8. Failing to Utilize the Assistance of a Real Estate Agent
Buying a house is a complicated process. There is more to it than seeing a home for sale, taking a look at it, and putting in a bid. In general, the process is much more complicated.
Some of the things that an agent can do to help a buyer include negotiating on price, inquiring about repairs, closing the sale, finding an inspector, and, of course, finding viable homes. There is also the issue of paperwork, which is both ample and complicated; a real estate agent will handle it all.
Yes, it is possible to buy a home without the help of a real estate agent, but, as far as we are concerned, it is not worth the savings. Unless you can dedicate your life fully to this endeavor, you are going to want a skilled and experienced agent on your side.
9. Not Thinking on the Grand Scale
Many times, when a person is buying a home, he or she is thinking in terms of one or two attributes.
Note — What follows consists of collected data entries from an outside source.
{"compound": "vacancy of Se beside a vacancy of Se across the layer in free-standing monolayer SnSe (puckered)", "method": "r²SCAN+rVV10", "remark": "such values missed their lab check", "transition level above valence band (0/-1) [eV]": 0.93, "transition level below conduction band (0/-1) [eV]": 0.46, "transition level relative to the vacuum level (0/-1) [eV]": -3.72}
{"compound": "copper interstitial in amorphous CaMgSi2O6", "system": "average of the lowest-energy sites of the cells", "method": "r²SCAN", "remark": "not checked against measurements; a learned potential made the glass", "transition level above valence band (+2/+1) [eV]": 1.08, "transition level above valence band (+1/-1) [eV]": 3.60}
{"compound": "cubic Y2O3", "space_group": "Ia-3", "system": "vacancy of O next to a vacancy of Y, in its lowest form at each charge", "method": "r²SCAN", "remark": "its two charges lie on unlike sites or axes; not checked against measurements", "transition level above valence band (-1/-2) [eV]": 3.57, "pressure coefficient of the transition level's height above the valence band (-1/-2) [meV/GPa]": 17, "pressure coefficient of the transition level's depth below the conduction band (-1/-2) [meV/GPa]": 11}
{"compound": "ScAl7N8", "space_group": "Cm", "system": "P_i, alloy with ordered site occupancies", "method": "DD-RSH-CAM", "remark": "a lower state may be missing; the guest may have taken a host atom's site; this method missed its lab check", "transition level above valence band (-1/-3) [eV]": 5.54, "transition level below conduction band (-1/-3) [eV]": 0.47}
{"compound": "α-Al2O3", "space_group": "R-3c", "system": "Ru on Al's site, net spin 2 μB at charge +1 and 1 μB at charge 0", "method": "r²SCAN", "remark": "this method missed its lab check", "transition level above valence band (+1/0) [eV]": 2.17, "transition level below conduction band (+1/0) [eV]": 4.98}
{"compound": "Au adsorbed on free-standing monolayer 1T-HfSe2", "method": "dielectric-dependent range-separated hybrid r²SCAN", "remark": "such values missed their lab check", "transition level above valence band (+1/0) [eV]": 1.47, "transition level below conduction band (+1/0) [eV]": 0.58, "transition level relative to the vacuum level (+1/0) [eV]": -5.02, "transition level above valence band (0/-1) [eV]": 1.58, "transition level below conduction band (0/-1) [eV]": 0.47, "transition level relative to the vacuum level (0/-1) [eV]": -4.91}
{"compound": "alpha-Si3N4", "space_group": "P31c", "system": "S on N's site, on the 6c site with 3 Si neighbours at a mean 1.73 Å", "method": "DD-RSH-CAM", "remark": "a charge may not be stable; the carriers may be the host's own; this method missed its lab check", "transition level above valence band (-3/-4) [eV]": 7.06, "transition level below conduction band (-3/-4) [eV]": 0.19}
{"compound": "Ni_W point defect in suspended monolayer 2H-WSe2", "method": "rev-vdW-DF2", "remark": "such values missed their lab check", "transition level above valence band (-1/-2) [eV]": 1.89, "transition level below conduction band (-1/-2) [eV]": -0.29, "transition level relative to the vacuum level (-1/-2) [eV]": -3.42}
{"compound": "zinc-blende InP", "space_group": "F-43m", "system": "B on In's site next to interstitial H, in its lowest form at each charge", "method": "DD-r²SCAN", "transition level above valence band (+1/-1) [eV]": 1.02, "pressure coefficient of the transition level's height above the valence band (+1/-1) [meV/GPa]": -28, "pressure coefficient of the transition level's depth below the conduction band (+1/-1) [meV/GPa]": 116}
{"compound": "C", "space_group": "Fd-3m", "system": "interstitial Cu", "method": "DD-RSH-CAM", "remark": "a lower state may be missing; less sure for a partly filled d or f shell; this method missed its lab check", "transition level above valence band (+1/0) [eV]": 3.58, "transition level below conduction band (+1/0) [eV]": 1.98, "transition level above valence band (0/-2) [eV]": 4.51, "transition level below conduction band (0/-2) [eV]": 1.05}
{"compound": "hafnium zirconate", "space_group": "Pc", "system": "N_O–C_O complex, atomically ordered alloy, global-minimum geometry for each charge state q", "method": "HSE", "remark": "not checked against measurements", "transition level above valence band (+1/0) [eV]": 3.60, "pressure coefficient of the transition level's height above the valence band (+1/0) [meV/GPa]": -15, "pressure coefficient of the transition level's depth below the conduction band (+1/0) [meV/GPa]": 26}
{"compound": "4H-SiC", "space_group": "P63mc", "system": "Pt on Si's site, on the 2b site with 4 C neighbours at a mean 1.89 Å", "method": "r²SCAN with HSE06 band edges", "remark": "spin-orbit coupling matters here, and is left out; less sure for a partly filled d or f shell; the host's gap may be too narrow", "transition level above valence band (-1/-2) [eV]": 2.83, "transition level below conduction band (-1/-2) [eV]": 0.31}
{"compound": "vanadium on W's site beside C on S's site in free-standing monolayer 2H-WS2", "method": "r²SCAN+rVV10", "remark": "such values missed their lab check", "transition level above valence band (+1/0) [eV]": -0.17, "transition level below conduction band (+1/0) [eV]": 2.15, "transition level relative to the vacuum level (+1/0) [eV]": -6.12, "transition level above valence band (0/-1) [eV]": 0.79, "transition level below conduction band (0/-1) [eV]": 1.18, "transition level relative to the vacuum level (0/-1) [eV]": -5.16}
{"compound": "diamond cubic Si", "space_group": "Fd-3m", "system": "interstitial Re, in its lowest form at each charge", "method": "HSE", "transition level above valence band (0/-1) [eV]": 1.08, "pressure coefficient of the transition level's height above the valence band (0/-1) [meV/GPa]": -12, "pressure coefficient of the transition level's depth below the conduction band (0/-1) [meV/GPa]": -6, "observed": "Si (Fd-3m): defect level below the conduction band = 0.07 eV (for Re, acceptor, interstitial, DLTS)"}
{"compound": "cuprite dicopper oxide", "system": "F_O", "method": "HSE", "remark": "spin-orbit coupling matters here, and is left out; a charge may not be stable; this method missed its lab check", "transition level above valence band (+1/0) [eV]": 0.75, "transition level below conduction band (+1/0) [eV]": 1.29, "transition level above valence band (0/-1) [eV]": 0.76, "transition level below conduction band (0/-1) [eV]": 1.27}
{"compound": "monoclinic hafnium dioxide", "space_group": "P21/c", "system": "N_i", "method": "r²SCAN with HSE06 band edges", "remark": "a lower state may be missing; the guest may have taken a host atom's site; the host's gap may be too narrow", "transition level above valence band (-1/-3) [eV]": 3.39, "transition level below conduction band (-1/-3) [eV]": 2.30}
{"compound": "indium gallium zinc oxide", "space_group": "P2/m", "system": "Vac_Zn–Vac_O complex, with an ordered cation distribution, O site with local environment 2 Ga + 2 Zn, mean neighbour distance 1.99 Å, net spin moment 0 μB when the charge is +2 and 1 μB when it is +1, in a metastable geometry when it is +2", "method": "HSE", "remark": "may be a broken-symmetry spin state; one charge is never the lowest (negative U)", "transition level above valence band (+2/+1) [eV]": 0.34, "transition level below conduction band (+2/+1) [eV]": 2.68}
{"compound": "B4 zinc monoxide", "system": "F_O", "method": "r²SCAN with HSE06 band edges + a hydrogenic model with r²SCAN's band mass", "remark": "the host's gap may be too narrow; this method missed its lab check", "transition level above valence band (+1/0) [eV]": 2.51, "transition level below conduction band (+1/0) [eV]": 0.03}
{"compound": "beta-Ga2O3", "space_group": "C2/m", "system": "Cl on O's site, on the 4i site with 3 Ga neighbours at a mean 1.91 Å", "method": "DD-RSH-CAM + a hydrogenic model with r²SCAN's band mass", "remark": "the host's gap may be too wide; this method missed its lab check", "transition level above valence band (+1/0) [eV]": 5.71, "transition level below conduction band (+1/0) [eV]": 0.03}
{"compound": "wurtzite beryllium monoxide", "system": "Ni_Be", "method": "G0W0 from r²SCAN + r²SCAN relaxation energies", "remark": "less sure for a partly filled d or f shell; the host's gap may be too narrow; not converged with the cell's size; not checked against measurements", "transition level above valence band (-1/-2) [eV]": 9.02}
{"compound": "titanium atom replacing sulfur in a free-standing 1T-SnS2 monolayer", "method": "dielectric-dependent range-separated hybrid r²SCAN", "remark": "the same atoms are lower as another defect; an unsure charge correction; such values missed their lab check", "transition level above valence band (+2/+1) [eV]": 1.24, "transition level below conduction band (+2/+1) [eV]": 2.34, "transition level relative to the vacuum level (+2/+1) [eV]": -6.78}
{"compound": "zinc-blende BP", "space_group": "F-43m", "system": "Cu on B's site", "method": "DD-RSH-CAM", "remark": "less sure for a partly filled d or f shell; this method missed its lab check", "transition level above valence band (+1/0) [eV]": 0.38, "transition level below conduction band (+1/0) [eV]": 1.57, "transition level above valence band (0/-1) [eV]": 0.81, "transition level below conduction band (0/-1) [eV]": 1.15, "transition level above valence band (-1/-2) [eV]": 1.60, "transition level below conduction band (-1/-2) [eV]": 0.35}
{"compound": "normal spinel magnesium aluminium oxide", "system": "Mo_Mg", "method": "HSE", "remark": "less sure for a partly filled d or f shell; the host's gap may be too narrow", "transition level above valence band (+4/+3) [eV]": 1.15, "transition level below conduction band (+4/+3) [eV]": 6.03, "transition level above valence band (+3/+2) [eV]": 1.59, "transition level below conduction band (+3/+2) [eV]": 5.59, "transition level above valence band (+2/+1) [eV]": 3.98, "transition level below conduction band (+2/+1) [eV]": 3.20}
{"compound": "Ir on Mo's site in free-standing monolayer 2H-MoS2", "method": "r²SCAN+rVV10 + SOC", "remark": "such values missed their lab check", "transition level above valence band (0/-1) [eV]": 1.44, "transition level below conduction band (0/-1) [eV]": 0.29, "transition level relative to the vacuum level (0/-1) [eV]": -4.68}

Computed values

formula; space group; case; method; result
Ba₄Si₂Te₅Se₃; P1, No. 1; -; r2SCAN+SOC; 900 K intrinsic carrier concentration 4.2e+15 cm⁻³
BaTm₂O₄; Pnma, No. 62; at 600 K; r2SCAN meta-GGA; "phonon thermal conductivity in the a direction inside one 100 nm grain 2.1 W/(m·K); κ_L ∥ b (within one 100 nm grain) 4.3 W/(m·K); lattice contribution to the thermal conductivity along c within one grain of size 100 nm 1.9 W/(m·K)"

For instance, a person might focus on cost, and opt for a home that is $15,000 cheaper, but which does not quite meet his or her needs. Or, a person might choose a home that is perfectly suited to his or her expectations, but which is not in a good school district.
The fact of the matter is that, when purchasing a home, you need to consider everything that that purchase will affect. Choosing the right home is a balancing act in which all characteristics are weighed against one another. The key is to balance all of these characteristics in your favor.
These Home-Buying Mistakes Can Land You in a Lot of Hot Water
The home buying mistakes reviewed above can land you in a lot of hot water. As such, you are advised to avoid them like the plague. Be deliberate with your actions throughout the entirety of the process, and you should end up making a solid selection.